Not only has the PMEAC revived the debate on fiscal stimulus, but also implicitly identified the likely priorities for next year’s Union budget.
Briefing reporters after the meeting, chairperson Bibek Debroy said the PMEAC would assist in monitoring public spending and had recommended job creation as the biggest priority.
The PMEAC will chalk out a blueprint to facilitate the integration of the informal into the formal economy. The other focus areas are monetary policy, public spending, agriculture and animal husbandry, institutions of economic governance, patterns of consumption and production and the social sector. The council will finalize its recommendations on five of the 10 identified areas in a month.
“Government’s fiscal consolidation exercise should not be deviated from,” said Debroy, adding to an ongoing debate in the government for a mid-term fiscal package.
The PMEAC is an independent body designed to guide the government on policy decisions.
The majority view in the government is not inclined towards relaxing its fiscal deficit target of 3.2% of gross domestic product for the current financial year.
On 28 September, finance minister Arun Jaitley had advised state-owned companies to make extra capital spending of Rs25,000 crore over and above the Rs3.85 trillion budgeted for 2017-18 to stimulate economic growth.
N. R. Bhanumurthy, professor at the National Institute of Public Finance and Policy, a think tank, pointed out that the union government has been meeting only part of the Fiscal Responsibility and Budget Management Act provisions—meeting the fiscal deficit target but not necessarily the revenue deficit target. This, he said, “in principle, need not be growth enhancing”.
“If at all revenue deficit target is to be relaxed, fiscal deficit target should also be relaxed to ensure that capital expenditure is not compressed,” said Bhanumurthy.

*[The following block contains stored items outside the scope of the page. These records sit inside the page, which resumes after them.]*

Computed values

Calculations on Ir2Y5 (space group C2/c) with LDA yield a D(E) averaged from about 0.4 eV below to about 0.4 eV above EF of 1.004 states/eV per atom.
Calculations on a Cr atom occupying a Pt lattice site in A15 PtNb3 (space group Pm-3n) (sublattice concentration 1/8) with LDA yield a D(E) averaged from about 0.4 eV below to about 0.4 eV above EF of 1.010 states/eV per atom.
With HISS, we obtain for a neutral N interstitial defect in AgAu2Ba8P (space group P2/m) (supercell size: 24 atoms) a D(E) averaged from about 0.4 eV below to about 0.4 eV above EF of 0.574 states/eV per atom.
With r²SCAN, we obtain for Zr2HfBa3P6 (space group C2/m) a D(E) averaged from about 0.4 eV below to about 0.4 eV above EF of 0.158 states/eV per atom, a G_VRH of 47.56 GPa, a Young's modulus E in the Hill approximation of 118.0 GPa, an excess enthalpy over a mechanical mixture of R-3m BaZrP2 and R-3m BaHfP2 of 0.422 meV per atom, a νH of 0.240 and a vL (polycrystal) of 5.104 km/s.
With OFR2, we obtain for a neutral vacant Ir site (site 3 of 3) in Ir3Ti4 (space group P-1) (supercell size: 28 atoms) a D(E) averaged from about 0.4 eV below to about 0.4 eV above EF of 0.819 states/eV per atom.
With HSE06, we obtain for an Al atom occupying a Si lattice site in WHfSi (space group Pnma) (sublattice concentration 1/8) a D(E) averaged from about 0.4 eV below to about 0.4 eV above EF of 0.281 states/eV per atom.
Calculations on a neutral native Sn interstitial in cubic antiperovskite SnBa3N (supercell size: 40 atoms) with PBEsol yield a D(E) averaged from about 0.4 eV below to about 0.4 eV above EF of 0.760 states/eV per atom.
With PBEsol, we obtain for a neutral vacant Pd site in Zn3PdBa4 (space group Pmm2) (supercell size: 32 atoms) a D(E) averaged from about 0.4 eV below to about 0.4 eV above EF of 0.910 states/eV per atom.
Calculations on GaZnMgY3 (space group Cm) with HSE06 yield a D(E) averaged from about 0.4 eV below to about 0.4 eV above EF of 0.532 states/eV per atom and an excess enthalpy over a mechanical mixture of P-3m1 Y3Zn2Ga and P-3m1 Y3Mg2Ga of -10.62 meV per atom.
Calculations on Zr substituting for Sc (14-fold site) in Sc4RuInGa2 (space group R-3m) (1 in 16) with r²SCAN+SOC yield a D(E) averaged from about 0.4 eV below to about 0.4 eV above EF of 0.434 states/eV per atom.
Calculations on fluorite-type Sn2Pt with LAK (remark: doubtful) yield a D(E) averaged from about 0.4 eV below to about 0.4 eV above EF of 0.354 states/eV per atom.
Calculations on double perovskite ReInSr2O6 with PBEsol yield a D(E) averaged from about 0.4 eV below to about 0.4 eV above EF of 0.360 states/eV per atom, a degree of spin polarisation around EF of 94.00 %, a G_VRH of 61.89 GPa, a Young's modulus E in the Hill approximation of 164.1 GPa, a max. atomic spin moment ms of 1.035 μB and a νH of 0.326.
Calculations on TiCu5 (space group F-43m) with MGGAC (remark: doubtful: the average over energy may be far from the value at the Fermi level itself, and can even change the other way) yield a D(E) averaged from about 0.4 eV below to about 0.4 eV above EF of 0.562 states/eV per atom.
With HSE03, we obtain for a neutral vacant Ti site (site 1 of 3) in Nb2Ta2Ti3N7 (space group Cm) (supercell size: 42 atoms) a D(E) averaged from about 0.4 eV below to about 0.4 eV above EF of 0.370 states/eV per atom.
Calculations on a neutral vacant Pt site in Pt4YCa3 (space group I4/mmm) (supercell size: 32 atoms) with HSEsol (remark: doubtful) yield a D(E) averaged from about 0.4 eV below to about 0.4 eV above EF of 0.290 states/eV per atom.
With HSE12s, we obtain for Pb substituting for Ga in TiRhPdGa (space group I-4m2) (1 in 8) a D(E) averaged from about 0.4 eV below to about 0.4 eV above EF of 0.427 states/eV per atom.
With N12, we obtain for AgPd2Ca2 (space group C2/m) a D(E) averaged from about 0.4 eV below to about 0.4 eV above EF of 0.361 states/eV per atom.
With MS-B86bl, we obtain for GaAlFeTa6 (space group P-6) a D(E) averaged from about 0.4 eV below to about 0.4 eV above EF of 0.621 states/eV per atom.
Calculations on Mg substituting for Si in Cr3Si (space group Pm-3n) (1 in 8) with rVV10 yield a D(E) averaged from about 0.4 eV below to about 0.4 eV above EF of 0.693 states/eV per atom.
Calculations on Cu2SrSi2 (space group I4/mmm) with LDA yield a D(E) averaged from about 0.4 eV below to about 0.4 eV above EF of 0.338 states/eV per atom.
Calculations on a neutral vacant O site (3-fold site) in ZrLaBa2O6 (space group C2/m) (supercell size: 30 atoms) with r²SCAN yield a D(E) averaged from about 0.4 eV below to about 0.4 eV above EF of 0.710 states/eV per atom.
Calculations on an Au atom occupying a Co lattice site in CuNiCoSi (space group F-43m) (sublattice concentration 1/8) with EV93 yield a D(E) averaged from about 0.4 eV below to about 0.4 eV above EF of 0.582 states/eV per atom, a degree of spin polarisation around EF of -6.45 % and a max. atomic spin moment ms of 0.700 μB.
With r²SCAN, we obtain for a Fe atom occupying a Ni lattice site in Cu5NiCo (space group I4mm) (sublattice concentration 1/5) a D(E) averaged from about 0.4 eV below to about 0.4 eV above EF of 0.504 states/eV per atom, a degree of spin polarisation around EF of -41.58 %, a total spin moment ms of the cell of 14.18 μB and a max. atomic spin moment ms of 3.056 μB.
With HSE06, we obtain for a neutral vacant Pd site (3-fold site) in Bi2Pd4Sr3Sb2 (space group P-3m1) (supercell size: 44 atoms) a D(E) averaged from about 0.4 eV below to about 0.4 eV above EF of 0.270 states/eV per atom.
Calculations on Ni2TiSi2 (space group I4/mmm) with HSE06 yield a D(E) averaged from about 0.4 eV below to about 0.4 eV above EF of 0.493 states/eV per atom.
Calculations on a Zr atom occupying a vanadium lattice site in V2TaGe6 (space group C222) (sublattice concentration 1/8) with PBEsol yield a D(E) averaged from about 0.4 eV below to about 0.4 eV above EF of 0.438 states/eV per atom.
With PBEsol+U, we obtain for a Lu atom occupying a Gd lattice site in Cd2Gd (space group P6/mmm) (25% Lu doping) a D(E) averaged from about 0.4 eV below to about 0.4 eV above EF of 0.627 states/eV per atom, a degree of spin polarisation around EF of 13.64 %, a total spin moment ms of the cell of 23.05 μB and a max. atomic spin moment ms of 7.069 μB.
With vdW-DF3-opt2, we obtain for a neutral H interstitial defect in InSc2YN (space group P4/mmm) (supercell size: 30 atoms) a D(E) averaged from about 0.4 eV below to about 0.4 eV above EF of 0.466 states/eV per atom.
Calculations on U4Re7Si6 (space group Im-3m) with HSEsol yield a D(E) averaged from about 0.4 eV below to about 0.4 eV above EF of 0.496 states/eV per atom.
Calculations on Ni3IrSi4 (space group R3) with mTASK yield a D(E) averaged from about 0.4 eV below to about 0.4 eV above EF of 0.229 states/eV per atom.
Calculations on α-Ta2C (space group P-3m1) with HSE06 yield a D(E) averaged from about 0.4 eV below to about 0.4 eV above EF of 0.180 states/eV per atom.
With r²SCAN, we obtain for a Ge atom occupying a Ni lattice site in CuAl2-type NiTa2 (space group I4/mcm) (12.5% Ge doping) a D(E) averaged from about 0.4 eV below to about 0.4 eV above EF of 0.798 states/eV per atom.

According to Debroy, chief economic advisor in the finance ministry Arvind Subramanian, who made a presentation at the meeting, stressed on policy interventions to revive investments and exports.
Due to the temporary disruption in economic activity caused by last November’s demonetization exercise and the rollout of GST in July, economic growth slowed to 5.7% in the April-June period of 2017-18, the slowest pace in three years, from 6.1% in the preceding three months. This has prompted several agencies to lower India’s growth forecast.